Task statement — Once the data has been read, return all of it precisely as written.

Data below —
--------------------------------------------------
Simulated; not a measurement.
{"material": "amorphous Al₀.₅Mg₀.₅O₀.₉₁N₀.₂₃ on monolayer WS₂", "family": "amorphous insulators on monolayer channels", "design": {"channel": "WS2", "host": "Mg", "guest": "Al", "share": 0.5, "nitrogen": 0.2}, "what": "one periodic stack of amorphous Al₀.₅Mg₀.₅O₀.₉₁N₀.₂₃ and monolayer WS₂, with two interfaces", "formula": "Al34Mg34W12H8N16O65S24", "method": "A stack is periodic, with one perfect trigonal prismatic sheet of 12 formula units between the two faces of a film of the insulator. The film was melted and quenched alone by the learned potential PET-MAD, with every mass set to 25 u, and four hydrogens on each face, which extra anions balance (two H₂O in an oxide). Restraints kept it within 21 Å, the anions apart, and each hydrogen on an anion near its face. That potential, with D3's dispersion, laid the sheet on the film and set the stack's height. Then r²SCAN+rVV10 relaxed its atoms for up to about eight steps at Γ, and r²SCAN at one other k-point lined up the sheet and the film's middle by the potentials at their atoms. The insulator's edges are medians over 6 cells of the glass alone, which PET-MAD quenched and r²SCAN relaxed. They are from PBE0 with 1/ε∞ of exact exchange, in one snapshot of PET-MAD's zero-point and 300 K vibrations. The sheet is cut from the 2H crystal, as r²SCAN+rVV10 relaxes that. Its edges are the free sheet's in HSE06, each moved as spin–orbit coupling moves r²SCAN's. The code is our DFT code, but for the crystal, the spin–orbit shifts and the glass's ε∞, which are VASP's.", "check_against_measurements": {"summary": "This method failed its check, against 20 barriers for holes by photoemission on MoS₂ and WS₂ of one or more layers. A change of insulator was 1.31 eV off (root mean square), where 0.5 was allowed and predicting no change gives 1.28. The values were 1.0 eV off, and the worst, one each of TiO₂ and ZnO, 2.5 eV. Three changes of channel on silica were 0.95 eV off, against 0.57. Six conduction edges by internal photoemission were from 0.4 eV too low to 1.4 eV too high. These figures are from before hydrogen was tethered to the anions in the melt. The channel's gap, which the barrier for electrons subtracts, is unchecked, as are the density, the permittivity and the bonds.", "properties": {}}, 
bond to *O (a back bond)", "α-cristobalite SiO₂(101) with 4.9 single silanols per nm²; site 1; (*O)₂SiF₂; bond to *O (a back bond)"], "about": "Plane-wave PAW DFT on slabs in VASP 6.6.1, with no zero-point terms. A learned potential proposed the structures, r²SCAN+rVV10 converged them, and any other method is a single point on those. Where 19 saddles from the same search were set against experiments, mostly for small molecules on silicon and metals, r²SCAN+rVV10's energy from the gas was off by 0.38 eV on average (76% of their mean size), and too low in 18. Against seven measured activation energies of eliminations from silanes, halodisilanes and germanes in the gas, r²SCAN+rVV10 with zero-point terms was off by 0.18 eV on average (8%), and missed our mark on the changes between like reactions (0.28 eV off, or about 100% of their mean size). On those molecules ωB97M-V (7%) and CCSD(T) (5%) met our marks. The highest step of one atom's removal didn't predict the measured activation energies of eight whole etches of Si and SiO₂, and missed our mark. Four of those, all by halogens or their atoms, had a stage for which no path to a stable product was found, and the other four were off by 1.0 eV on average (about 80%). These checks, and any counts of repeated searches, are from calculations in our DFT code, another code. The quickest 15 of 28 steps that were searched afresh in both codes had the same outcomes, and their r²SCAN+rVV10 barriers and other energies differed by a mean 0.012 eV (about 1%), and at most 0.04 eV. The other 13 are pending. RPBE has no dispersion term, so can put a state that dispersion binds, as it does a large adsorbed molecule, far too high. The methods' agreement is therefore also counted without it. A value “on a cluster” is a hybrid's on the slab, corrected to the named method on a cluster that is cut from it, and so isn't independent of that hybrid's."}, {"for": ["amorphous Si₃N₄ with 4.3 F and 4.3 NH per nm²; site 1; (*N)₂SiF₂; bond to *N (a back bond)"], "about": "Plane-wave PAW DFT on slabs in VASP 6.6.1, with no zero-point terms. A learned potential proposed the structures, r²SCAN+rVV10 converged them, and any other method is a single point on those. Where 19 saddles from the same search were set against experiments, mostly for small molecules on silicon and metals, r²SCAN+rVV10's energy from the gas was off by 0.38 eV on average (76% of their mean size), and too low in 18. Against seven measured activation energies of eliminations from silanes, halodisilanes and germanes in the gas, r²SCAN+rVV10 with zero-point terms was off by 0.18 eV on average (8%), and missed our mark on the changes between like reactions (0.28 eV off, or about 100% of their mean size). On those molecules ωB97M-V (7%) and CCSD(T) (5%) met our marks. The highest step of one atom's removal didn't predict the measured activation energies of eight whole etches of Si and SiO₂, and missed our mark. Four of those, all by halogens or their atoms, had a stage for which no path to a stable product was found, and the other four were off by 1.0 eV on average (about 80%). These checks, and any counts of repeated searches, are from calculations in our DFT code, another code. The quickest 15 of 28 steps that were searched afresh in both codes had the same outcomes, and their r²SCAN+rVV10 barriers and other energies differed by a mean 0.012 eV (about 1%), and at most 0.04 eV. The other 13 are pending. RPBE has no dispersion term, so can put a state that dispersion binds, as it does a large adsorbed molecule, far too high. The methods' agreement is therefore also counted without it."}], "members": [{"member": "amorphous SiO₂ with 4.1 OH per nm²; site 1; (*O)₂SiF₂; bond to *O (a back bond)", "note": "Its own record lists a doubt.", "r²SCAN+rVV10": 2.9, "CCSD(T) on a cluster": 3.24, "HSE06-D3(BJ)": 3.17, "rev-vdW-DF2": 2.79, "RPBE": 2.99, "ωB97M-V on a cluster": 3.06}, {"member": "amorphous Si₃N₄ with 4.3 F and 4.3 NH per nm²; site 1; (*N)₂SiF₂; bond to *N (a back bond)", "note": "Its own record lists a doubt.", "r²SCAN+rVV10": 3.52, "HSE06-D3(BJ)": 4.0, "rev-vdW-DF2": 3.31, "RPBE": 3.75}, {"member": "α-cristobalite SiO₂(101) with 4.9 F per nm²; site 1; (*O)₂SiF₂; bond to *O (a back bond)", "r²SCAN+rVV10": 3.26, "CCSD(T) on a cluster": 3.72, "HSE06-D3(BJ)": 3.63, "rev-vdW-DF2": 3.16, "RPBE": 3.63, "ωB97M-V on a cluster": 3.53}, {"member": "α-cristobalite SiO₂(101) with 4.9 single silanols per nm²; site 1; (*O)₂SiF₂; bond to *O (a back bond)", "r²SCAN+rVV10": 3.11, "HSE06-D3(BJ)": 3.48, "rev-vdW-DF2": 3.06, "RPBE": 3.54, "ωB97M-V on a cluster": 3.32}], "agreement": {"margin": 0.03, "all methods but CCSD(T) on a cluster and RPBE and ωB97M-V on a cluster": {"on_each_member's_sign": {"agree": 4, "disagree": 0}, "on_each_pair's_order": {"agree": 6, "disagree": 0}}, "all methods": {"on_each_member's_sign": {"agree": 4, "disagree":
--------------------------------------------------
Answer to this task —
Simulated; not a measurement.
{"material": "amorphous Al₀.₅Mg₀.₅O₀.₉₁N₀.₂₃ on monolayer WS₂", "family": "amorphous insulators on monolayer channels", "design": {"channel": "WS2", "host": "Mg", "guest": "Al", "share": 0.5, "nitrogen": 0.2}, "what": "one periodic stack of amorphous Al₀.₅Mg₀.₅O₀.₉₁N₀.₂₃ and monolayer WS₂, with two interfaces", "formula": "Al34Mg34W12H8N16O65S24", "method": "A stack is periodic, with one perfect trigonal prismatic sheet of 12 formula units between the two faces of a film of the insulator. The film was melted and quenched alone by the learned potential PET-MAD, with every mass set to 25 u, and four hydrogens on each face, which extra anions balance (two H₂O in an oxide). Restraints kept it within 21 Å, the anions apart, and each hydrogen on an anion near its face. That potential, with D3's dispersion, laid the sheet on the film and set the stack's height. Then r²SCAN+rVV10 relaxed its atoms for up to about eight steps at Γ, and r²SCAN at one other k-point lined up the sheet and the film's middle by the potentials at their atoms. The insulator's edges are medians over 6 cells of the glass alone, which PET-MAD quenched and r²SCAN relaxed. They are from PBE0 with 1/ε∞ of exact exchange, in one snapshot of PET-MAD's zero-point and 300 K vibrations. The sheet is cut from the 2H crystal, as r²SCAN+rVV10 relaxes that. Its edges are the free sheet's in HSE06, each moved as spin–orbit coupling moves r²SCAN's. The code is our DFT code, but for the crystal, the spin–orbit shifts and the glass's ε∞, which are VASP's.", "check_against_measurements": {"summary": "This method failed its check, against 20 barriers for holes by photoemission on MoS₂ and WS₂ of one or more layers. A change of insulator was 1.31 eV off (root mean square), where 0.5 was allowed and predicting no change gives 1.28. The values were 1.0 eV off, and the worst, one each of TiO₂ and ZnO, 2.5 eV. Three changes of channel on silica were 0.95 eV off, against 0.57. Six conduction edges by internal photoemission were from 0.4 eV too low to 1.4 eV too high. These figures are from before hydrogen was tethered to the anions in the melt. The channel's gap, which the barrier for electrons subtracts, is unchecked, as are the density, the permittivity and the bonds.", "properties": {}}, 
bond to *O (a back bond)", "α-cristobalite SiO₂(101) with 4.9 single silanols per nm²; site 1; (*O)₂SiF₂; bond to *O (a back bond)"], "about": "Plane-wave PAW DFT on slabs in VASP 6.6.1, with no zero-point terms. A learned potential proposed the structures, r²SCAN+rVV10 converged them, and any other method is a single point on those. Where 19 saddles from the same search were set against experiments, mostly for small molecules on silicon and metals, r²SCAN+rVV10's energy from the gas was off by 0.38 eV on average (76% of their mean size), and too low in 18. Against seven measured activation energies of eliminations from silanes, halodisilanes and germanes in the gas, r²SCAN+rVV10 with zero-point terms was off by 0.18 eV on average (8%), and missed our mark on the changes between like reactions (0.28 eV off, or about 100% of their mean size). On those molecules ωB97M-V (7%) and CCSD(T) (5%) met our marks. The highest step of one atom's removal didn't predict the measured activation energies of eight whole etches of Si and SiO₂, and missed our mark. Four of those, all by halogens or their atoms, had a stage for which no path to a stable product was found, and the other four were off by 1.0 eV on average (about 80%). These checks, and any counts of repeated searches, are from calculations in our DFT code, another code. The quickest 15 of 28 steps that were searched afresh in both codes had the same outcomes, and their r²SCAN+rVV10 barriers and other energies differed by a mean 0.012 eV (about 1%), and at most 0.04 eV. The other 13 are pending. RPBE has no dispersion term, so can put a state that dispersion binds, as it does a large adsorbed molecule, far too high. The methods' agreement is therefore also counted without it. A value “on a cluster” is a hybrid's on the slab, corrected to the named method on a cluster that is cut from it, and so isn't independent of that hybrid's."}, {"for": ["amorphous Si₃N₄ with 4.3 F and 4.3 NH per nm²; site 1; (*N)₂SiF₂; bond to *N (a back bond)"], "about": "Plane-wave PAW DFT on slabs in VASP 6.6.1, with no zero-point terms. A learned potential proposed the structures, r²SCAN+rVV10 converged them, and any other method is a single point on those. Where 19 saddles from the same search were set against experiments, mostly for small molecules on silicon and metals, r²SCAN+rVV10's energy from the gas was off by 0.38 eV on average (76% of their mean size), and too low in 18. Against seven measured activation energies of eliminations from silanes, halodisilanes and germanes in the gas, r²SCAN+rVV10 with zero-point terms was off by 0.18 eV on average (8%), and missed our mark on the changes between like reactions (0.28 eV off, or about 100% of their mean size). On those molecules ωB97M-V (7%) and CCSD(T) (5%) met our marks. The highest step of one atom's removal didn't predict the measured activation energies of eight whole etches of Si and SiO₂, and missed our mark. Four of those, all by halogens or their atoms, had a stage for which no path to a stable product was found, and the other four were off by 1.0 eV on average (about 80%). These checks, and any counts of repeated searches, are from calculations in our DFT code, another code. The quickest 15 of 28 steps that were searched afresh in both codes had the same outcomes, and their r²SCAN+rVV10 barriers and other energies differed by a mean 0.012 eV (about 1%), and at most 0.04 eV. The other 13 are pending. RPBE has no dispersion term, so can put a state that dispersion binds, as it does a large adsorbed molecule, far too high. The methods' agreement is therefore also counted without it."}], "members": [{"member": "amorphous SiO₂ with 4.1 OH per nm²; site 1; (*O)₂SiF₂; bond to *O (a back bond)", "note": "Its own record lists a doubt.", "r²SCAN+rVV10": 2.9, "CCSD(T) on a cluster": 3.24, "HSE06-D3(BJ)": 3.17, "rev-vdW-DF2": 2.79, "RPBE": 2.99, "ωB97M-V on a cluster": 3.06}, {"member": "amorphous Si₃N₄ with 4.3 F and 4.3 NH per nm²; site 1; (*N)₂SiF₂; bond to *N (a back bond)", "note": "Its own record lists a doubt.", "r²SCAN+rVV10": 3.52, "HSE06-D3(BJ)": 4.0, "rev-vdW-DF2": 3.31, "RPBE": 3.75}, {"member": "α-cristobalite SiO₂(101) with 4.9 F per nm²; site 1; (*O)₂SiF₂; bond to *O (a back bond)", "r²SCAN+rVV10": 3.26, "CCSD(T) on a cluster": 3.72, "HSE06-D3(BJ)": 3.63, "rev-vdW-DF2": 3.16, "RPBE": 3.63, "ωB97M-V on a cluster": 3.53}, {"member": "α-cristobalite SiO₂(101) with 4.9 single silanols per nm²; site 1; (*O)₂SiF₂; bond to *O (a back bond)", "r²SCAN+rVV10": 3.11, "HSE06-D3(BJ)": 3.48, "rev-vdW-DF2": 3.06, "RPBE": 3.54, "ωB97M-V on a cluster": 3.32}], "agreement": {"margin": 0.03, "all methods but CCSD(T) on a cluster and RPBE and ωB97M-V on a cluster": {"on_each_member's_sign": {"agree": 4, "disagree": 0}, "on_each_pair's_order": {"agree": 6, "disagree": 0}}, "all methods": {"on_each_member's_sign": {"agree": 4, "disagree":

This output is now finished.